The Surprising Way to Avoid the “Wedding Tax” and Save Thousands, According to 3 Brides
Are you a bride-to-be with a budding wedding Pinterest board? If so, maybe you’ve pinned a few (dozen) photos of lush floral arrangements and long candlelit tables set with personalized name cards. There’s probably inspiration for elaborate tiered cakes and walls of dessert. There might even be a few half-drunk glasses of sparkling wine in the mix. It’s a joyful, dreamy image that thousands of us hope to nail on that very special day.
One thing that likely doesn’t appear anywhere on this board, but absolutely should? Your favorite grocery store.
One thing I’ve seen firsthand when I worked at a grocery store: whole weddings planned seemingly out of thin air. Well-meaning mothers-in-law carting a half dozen cases of wine to their sedans. More shopping carts overflowing with roses, peonies, and filler to be made into archways. And bricks of butter just waiting to be whirred into homemade fluffy, buttercream-frosted wedding cakes.
It got me thinking, why isn’t the grocery store our first stop for wedding planning? Think about it. Add the word “wedding” to anything, and the prices instantly soar — unless you’re at the grocery store. Wondering what this decision actually looks like IRL, I asked some brides who grabbed a shopping cart and headed down the (shopping) aisle for their big days. Much like any other wedding day, the choice to go the grocery route is often incredibly personal.
“Using a grocery store for our wedding is exactly us,” says Rebecca Droste, who primarily shopped at Hy-Vee for flowers and dessert for her 200-person wedding. “My husband was in charge of desserts, and he loves grocery store cake and cake donuts.

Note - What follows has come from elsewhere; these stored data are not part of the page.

Calculated properties

Ru(0001), with a quarter layer of O in hcp hollows (2×2), Cl atom (in Cl2Ge; bonded to Ge, and to Ru of the surface) of reacted GeCl4 (split into Cl2Ge (on O and Ru) and 2 × Cl (on Ru)), coverage 0.99 per nm² by r²SCAN on r²SCAN+rVV10 geometries (remark: other products may be lower) -> Bader charge of Cl (ground state) -0.51 e, Bader charge of Cl (with the core hole, counting its charge) 0.01 e, adsorbate's gain of Bader electrons with the core hole (which overstates the charge transfer) 0.65
bare Si(100) slab with p(2×2) dimer buckling, Cl atom (bonded to Si of the surface) of reacted SiMeCl3 (split into CH3Cl2Si (on Si) and Cl (on Si)), θ = 0.85 nm⁻² by r²SCAN on r²SCAN+rVV10 geometries (remark: other products may be lower) -> Bader charge of Cl (ground state) -0.77 e, Bader charge of Cl (with the core hole, counting its charge) -0.03 e, adsorbate's gain of Bader electrons with the core hole (which overstates the charge transfer) 0.16
dried amorphous SiO2, with strained, exposed Si and 1.4 free OH per nm², Cl atom (bonded to Al; one of 3 alike) of intact adsorbed AlCl3, coverage 0.69 per nm² by r²SCAN on r²SCAN+rVV10 geometries (remark: one small patch, and a learned potential made the glass; the surface is metastable, as it has a lower form; at best metastable, as a reacted form is lower) -> Bader charge of Cl (ground state) -0.80 e, Bader charge of Cl (with the core hole, counting its charge) 0.02 e, adsorbate's gain of Bader electrons with the core hole (which overstates the charge transfer) 0.07, range of the initial-state Cl 2p3/2 shifts over the like atoms (highest less lowest) 0.23 eV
Computed values

With hybrid DFT (HSE06), we obtain for Zn3HgSe2Te2 (space group #8) (remark: doubtful: it includes the strain energy of another functional's geometry) an energy of mixing from Hg2SeTe and Zn2SeTe in the I-42m structure of 8.209 meV/atom.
First-principles data

PBEsol0 predicts that ScSeF in C2/m (+2.25% biaxial strain in the (001) plane) has a calculated band gap of 3.42 eV.
r²SCAN+rVV10 gives hexagonal V-Ru-Ni compound VRuNi in P-6m2 a density of states within about 0.2 eV of the Fermi level of 0.892 states/eV per atom and a mean Fermi velocity of 3.076 10⁵ m/s.
HSE06 hybrid DFT gives tetragonal Be2SnSiAs4 in I-4 ((110) in-plane biaxial strain of -1.6%) a calculated band gap of 1.20 eV.
DFT (PBEsol) predicts that L11 PtCu ((11-20) in-plane biaxial strain of +1.5%) has a volume of 13.7 Å³/atom.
Computed values

| compound | space group | theory | wavenumber of the lowest-lying optical phonon at the Brillouin zone centre (negative if imaginary) [cm-1] |
|---|---|---|---|
| BaCaZnP2 | Cmc21 | PET-OMat-S (machine-learned potential) | 67.18 |
| GaZnSr | Imm2, no. 44 | PET-MAD-S 1.6 (machine-learned potential) | 48.34 |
Computed values

CuO4Pd3 [Cmmm] (temperature: 300) was studied in Boltzmann equation in the hybrid HSE06 (remark: without scattering by spins), where its orientation-averaged phonon thermal conductivity at 300 K calculated with the HSE06 hybrid functional equals 86.1 W/(m K), its smallest principal value of the HSE06 BTE lattice thermal conductivity tensor at 300 K equals 77.33 W/(m K) and its ratio of maximum to minimum directional lattice thermal conductivity at 300 K from the Boltzmann transport equation with HSE06 equals 1.29.
SeCl2 [P212121] was studied in r2SCAN+D4, where its density ρ equals 2.86 g cm⁻³ and its energy above the convex hull of competing phases equals 106 meV per atom.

Simulation summary

| compound | symmetry | system | method | ionization potential [eV] |
|---|---|---|---|---|
| cadmium zinc sulfide CdZnS$_{2}$ | #31 | (110) facet, 6.8 Å thick | N12-SX | 6.5 |
| Rb2PdI6(101) slab | I4/m | thickness t = 6.3 Å | DFT-HSE06 | 6.2 |
| Cs2CeCl6(111) slab | Fm-3m | thickness t = 12.2 Å | DFT-PBEsol | 7.0 |
| magnesium mercury zinc telluride Mg$_{2}$HgZn$_{2}$Te$_{5}$ | #44 | (100) facet, 6.7 Å thick | DFT-r2SCAN | 5.5 |
| YSbS$_{3}$ | #11 | (010) facet, 8.1 Å thick | DFT-r2SCAN | 5.7 |
| CaBiS2Br | C2/m | (010) surface, 8.0 Å film | DFT-PBEsol | 5.8 |
| tin bismuth selenide SnBiSe$_{3}$ | #11 | (010) facet, 8.1 Å thick | DFT-HSE06 | 5.4 |
| Sr$_{2}$MgBi$_{2}$ intermetallic | #36 | (110) facet, 14.1 Å thick | DFT-r2SCAN | 3.1 |
| Mg$_{2}$STe | #122 | (110) facet, 8.6 Å thick | HISS | 6.7 |
| silver zinc gallium telluride AgZnGaTe$_{3}$ | #8 | (010) facet, 6.5 Å thick | DFT-HSE06 | 5.6 |
| scheelite-type calcium molybdenum oxide | #88 | (001) facet, 8.5 Å thick | WC | 7.4 |
| lithium barium aluminum sulfide LiBa$_{2}$AlS$_{4}$ | #11 | (100) facet, 13.7 Å thick | vdW-DF3-opt2 | 5.4 |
Computed values

FrLiCdTeSe (#20); PET-MAD-S 1.6+D3(BJ) (machine-learned potential); average volume per atom 31.8 Å³/atom
YScRuAg (P4mm); PBEsol; computed E$_{gap}$ 0.00 eV
CdCuOS (P4/nmm), +1.5% biaxial strain in the (100) plane; PBEsol+DMFT; largest long-lived d-shell local moment in the paramagnetic state 0.717 μ_B; largest instantaneous d-shell magnetic moment 0.881 μ_B
ordered Cd$_{0.6}$Zn$_{0.4}$Se$_{0.4}$Te$_{0.6}$ (#44), +1% isotropic strain within the (010) plane; r2SCAN (remark: without LO-TO splitting); top zone-centre optical mode 195 cm-1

* cobalt dichloride, 2D slab, uniaxial Δa/a0 = +4% at fixed transverse dimensions, with a the shortest lattice vector: DFT (r2SCAN) ionization potential 7.1 eV
* bismuth sulfide bromide, 2D slab: HSEsol ionization potential 7.1 eV
* HfTe2I2, sheet: DFT (r2SCAN) ionization potential 5.5 eV
* Zr2Hf2Se3S5, 2D slab: DFT-PBE ionization potential 6.0 eV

Simulation summary

When Ag substituting for Cu in ScCu4In (F-43m) (1 in 16) is calculated with r2SCAN meta-GGA, the DOS near E_F (about ±0.4 eV) is 0.205 states/eV per atom. We ran PET-OMAD-S+D3(BJ) (machine-learned potential) on monoclinic Mg5SrTe2Se4 (No. 5) and found that its ΔH_f is -1.25 eV per atom. When Re substituting for Cu (site 1 of 2) in kesterite Cu2ZnGeS4 (I-4) (1 in 10) is calculated with MACE-MPA-0 (machine-learned potential), the substitution energy E_sub is 3.14 eV. When monoclinic In4Se3S2 (No. 12) is calculated with r2SCAN+SOC (remark: doubtful: it includes the strain energy of another functional's geometry), the ΔH_f is -0.64 eV per atom. When hexagonal V2Ba3O3S4 (No. 173) is calculated with r2SCAN meta-GGA, the DOS near E_F (about ±0.4 eV) is 0.177 states/eV per atom, the spin polarization around the Fermi energy is 98.32 % and the max. atomic spin moment m_s is 1.851 Bohr magnetons. We ran DFT (PBEsol) on orthorhombic AlCuNi2 (No. 47) and found that its transverse elastic wave velocity in the polycrystal is 3.093 km s⁻¹ and its θ_D^el is 460.8 K. We ran r2SCAN meta-GGA on tetragonal ZnCu6Pt (No. 123) and found that its DOS near E_F (about ±0.4 eV) is 0.280 states/eV per atom. We ran HISS on the (10-10) surface of rhombohedral Pd2LaMg (No. 166) (7.8 Å thick) (remark: doubtful: it includes the strain energy of another functional's geometry) and found that its E_surf is 1.08 J m⁻². We ran rVV10 on orthorhombic RhNb (No. 51) and found that its DOS near E_F (about ±0.4 eV) is 0.899 states/eV per atom. We ran r2SCAN meta-GGA on Ge5Te6 (C2/m) and found that its DOS near E_F (about ±0.4 eV) is 0.481 states/eV per atom. When the (11-20) surface of rhombohedral AlCuF6 (No. 148) (4.8 Å thick) is calculated with vdW-DF2, the net magnetization is 0.00 Bohr magnetons per atom. We ran r2SCAN meta-GGA on substitutional calcium on the tin site (Ca_Sn) in cubic niobium-tin (substitution level 1/8) and found that its DOS near E_F (about ±0.4 eV) is 1.042 states/eV per atom. When the (11-20) surface of trigonal Ag2SrSeTe (No. 156) (6.8 Å thick) is calculated with HSE06 hybrid DFT, the calculated E_g^dir is 1.858 eV. When Ga substituting for Sn (site 1 of 2) in SnGe3Si (R3m) (1 in 6) is calculated with r2SCAN+rVV10, the DOS near E_F (about ±0.4 eV) is 0.092 states/eV per atom. We ran HSE06 hybrid DFT on the (110) surface of tetragonal RhCaP (No. 109) (10.2 Å thick) and found that its calculated E_g is 0.00 eV. When the (101) surface of tetragonal Sc3Y4 (No. 139) (6.8 Å thick) is calculated with optPBE-vdW, the DOS near E_F (about ±0.2 eV) is 2.094 states/eV per atom.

Simulation summary

- Y6Ga2S (P21/c): DFT (r2SCAN) stiffness matrix element C44 47.6 GPa, stiffness matrix element C55 32.8 GPa, stiffness matrix element C66 40.3 GPa, stiffness matrix element C15 -0.2 GPa, stiffness matrix element C25 -3.5 GPa, stiffness matrix element C35 6.9 GPa
- GaZn8 (I4/mmm): DFT (r2SCAN) ε2^inter(0.5 eV) 163, ε2^inter(0.75 eV) 45, ε2^inter(1 eV) 19, ε2^inter(1.25 eV) 9.6, ε2^inter(1.5 eV) 6.3, ε2^inter(2 eV) 4.2
- MnTlCl4 (Cccm): r2SCAN+U+rVV10 volume per atom 36.3 A^3/atom
- Al4Zn3MgSr2 (P-4m2): DFT (r2SCAN) unscreened free-carrier plasma energy ħω_p 5.39 eV, lowest bare plasma energy over all polarisations 5.10 eV, lowest plasmon energy ħω_pl 12.05 eV, −ε1/ε2 at 633 nm 0.17, αs (opaque sample) 38 %, fraction of daylight transmitted by a 10-nm-thick film 24 %
- Pt5Ag2ZnB2 (P4/mbm): DFT (r2SCAN) nearest-neighbour Pt–B distance 2.18 angstrom, nearest-neighbour Ag–B distance 2.56 angstrom, nearest-neighbour Pt–Zn distance 2.66 angstrom
- calcium hafnium oxide (CaHfO3) (I4/mcm): DFT (r2SCAN) abs(CQ) for Hf 384 MHz, highest nuclear quadrupole resonance frequency of hafnium 82.3 MHz
- V2CrTe6 (C2/m): r2SCAN+rVV10 (remark: metallic, and in good metals electrons carry most of the heat) bulk modulus divided by modulus of rigidity 2.41, vl 2.91 km/s, transverse acoustic velocity 1.50 km/s, mean sound speed 1.68 km/s, T_Debye 168 K, κL,min 0.37 W/(m·K)
- Al4AgCu8 (Pmm2): DFT (r2SCAN) resistivity × MFP, worst axis 25.2 ×10⁻¹⁶ Ω m²
- Gd(SH)2Br (P21/m): r2SCAN+rVV10 magnetization M 1.17 μB/atom
- AgCuZrMg (F-43m): DFT (r2SCAN) small-sphere absorption in water over the 400–700 nm range 23 μm²/μm³, small-sphere absorption in water over the 700–1350 nm range 6.9 μm²/μm³
- Al3Cu2Ru (P4/mmm): DFT (r2SCAN) spectral reflectance R(λ) at 450 nm 48 %, spectral reflectance R(λ) at 550 nm 49 %, spectral reflectance R(λ) at 633 nm 56 %, spectral reflectance R(λ) at 650 nm 56 %
- Zn3Au4Ag (P4/mmm): DFT (r2SCAN) computed band gap including spin-orbit coupling 0.00 eV
- PtPd2Sr (R-3m): DFT (r2SCAN) avg. Bader vol. (Sr) 17.4 Å^3, avg. Bader vol. (Pd) 19.3 Å^3, avg. Bader vol. (Pt) 21.3 Å^3
- MnCu2K2Br6 (C2/m): r2SCAN+U+rVV10 DOS effective mass md* of the conduction band 0.42 m0, conduction band effective density of states Nc at 300 K 6.9e+18 cm^-3, gap to the next-higher conduction band in the same spin channel 0.79 eV, mh 2.5 m0, effective hole mass for density of states calculations 4.2 m0, effective valence band density of states (300 K) 2.2e+20 cm^-3
- ZnLaPO (P4/nmm): DFT (r2SCAN) mn* parallel to the (001) plane 0.20 m0, electron mass parallel to the c-axis 1.2 m0
- LaSnBi (Cmcm): r2SCAN+rVV10 lanthanum 5d occupation number per atom 2.2, centre of gravity of the occupied La 5d states with respect to the Fermi energy -2.05 eV, lanthanum 4f occupation number per atom 0.1, centre of gravity of the occupied La 4f states with respect to the Fermi energy -1.34 eV, tin 5s occupation number per atom 1.4, centre of gravity of the occupied Sn 5s states with respect to the Fermi energy -7.12 eV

First-principles data

r2SCAN+rVV10 gives Nb₄Se₃S₅ in No. 8 a density of states within about 0.4 eV of the Fermi level of 0.520 states/eV per atom and an energy of mixing from NbSe2 and NbS2 in the P-3m1 structure of 0.011 meV/atom.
rutile WO₂ (1 0 1) (7.1 Å thick layer) was studied in GGA-PBEsol, where its vacuum work function equals 3.8 eV. In experiments on WO2 (P21/c), the work function is 4.95 eV.

Within r²SCAN, CrRu₂ (0 0 1) (C2/m, No. 12) (18.1 Å thick layer) (remark: doubtful: it includes the strain energy of another functional's geometry) is found to have a surface energy per unit area of 3.1 J m⁻².

HgS (P4₂/mnm, No. 136) was studied in r2SCAN+D3(BJ), where its formation energy equals -0.2 eV per atom. As measured, HgS (α, P3121) has a formation enthalpy of -58 kJ/mol.

Within HSE06@PBE, ordered GaP₀.₂As₀.₈ (1 0 0) (Imm2, No. 44) (4.0 Å thick layer) is found to have a theoretical lowest direct band-gap energy E_dir of 2.338 eV. In the lab, bulk GaP0.2As0.8 (alloy, F-43m) shows a band gap of 1.65 eV (300 K, direct, electroreflectance).

Ta substituting for Sb (site 1 of 3) in SbTe (P-3m1) (1 in 18) was studied in MS-B86bl (remark: doubtful: the moment doesn't fit the electron count, so bands are partly filled on this k-mesh), where its net spin magnetic moment per cell equals 1.87 μB and its maximum spin magnetic moment on a single atom equals 1.029 μB.

A substitutional Ga impurity at the Ge site in Pd₆Cu₂Ge (C2/m, No. 12) (1/4 substitution) was studied in r²SCAN, where its substitutional energy equals -0.5 eV.

Within optB88-vdW, ordered Hg₀.₆Zn₀.₄Te (C2, No. 5) is found to have a formation energy of -0.2 eV per atom.

Within r²SCAN, MnNi₂ (0 0 1) (I4₁/amd, No. 141) (21.5 Å thick layer) is found to have a magnetic moment per atom of 1.6 μB per atom.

HSE predicts that the (001) surface of Pd5Se4 (space group P21/c) (10.8 Å film) has a computed electronic band gap of 0.00 eV. r2SCAN+rVV10 predicts that MnS2 (space group No. 164) has a total magnetic moment per atom of 1.00 Bohr magnetons per atom.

He was adamant that’s what we’d serve our guests.”
Opting for grocery desserts was a no-brainer that quickly expanded to other sections of the store, including Hy-Vee’s floral department where Droste ordered floral arrangements, bouquets, and even an arch the couple got married under. On top of that, Hy-Vee also delivered and set up the flowers on-site for the ceremony and reception. “I was concerned it would just be grocery store mums and babies breath,” recalls Droste, “but they were able to source the flowers that I wanted at a much lower cost than any of the florists I had spoken to.”
Of course, flowers are a popular option for many of these de facto grocery store wedding planners. With florists charging between $2,800 to $8,000 for wedding arrangements, every single grocery store bride I chatted with came more than a bit under the average.
For Becca Rea-Tucker, who spent around $300 for flowers for her 50-person wedding, the grocery floral section at Central Market was an inspiration in itself. “Honestly I liked not having to make the decision of which flowers to get until the day of! We just showed up that morning and picked an assortment from what was there,” Rea-Tucker says. “There were tons of specialty options, including my fave: ranunculus. I wanted it to feel loosely curated, kind of haphazard, but also beautiful. It worked well for that purpose,” she adds.
A baker herself, Rea-Tucker also picked up a few bundles of edible flowers to decorate some of the 12 (!) desserts she made for her wedding guests.
The DIY aspect of Jenny Woodford’s wedding was made more special, as a DIO (do-it-ourselves) project shared amongst family and friends. The flower sourcing became a true divide-and-conquer mission, explains the bride, at, where else, a nearby Trader Joe’s. “My mother-in-law and [fiance] went the day before and furiously sent us a million photos of the store’s crowded flower section,” Woodford says. “[A friend] and I circled the flowers we liked in the photos and sent them back. The morning of the wedding was a real community effort. Friends and family all gathered in the barn to cut stems and make arrangements.”
If your venue doesn’t offer, say, tableswear, bar supplies, and more traditional amenities — something that Woodford ran into when planning her 70-person wedding — the grocery store is also there for you. She and her then-fiancé picked up alcohol, juices, sodas, coffee and tea, as well as coffee- and solo cups and garbage bags for their makeshift bar for way less than a venue would charge. In total, they spent $500 on the bar and flowers combined(!). That number is far below the average cost of just an open bar, which is roughly $20 to $35 per person.
Of course, saving thousands by shopping at the grocery store is not without its own cost. “So much more planning, so much more hands-on,” Woodford says. “But also! [It’s] more custom, more family involvement, more of an everyone-pitches-in type of vibe.”
Woodford says she would still make all the same decisions over again, and that her grocery-sourced wedding felt uniquely her own. “The hullabaloo of the traditions and vendors and outfits and money and schedules does not matter AT ALL at the end of the day,” Woodford adds. “It will be the best day ever no matter how you do it. Ultimately, we had a blast and made memories that will last a lifetime.”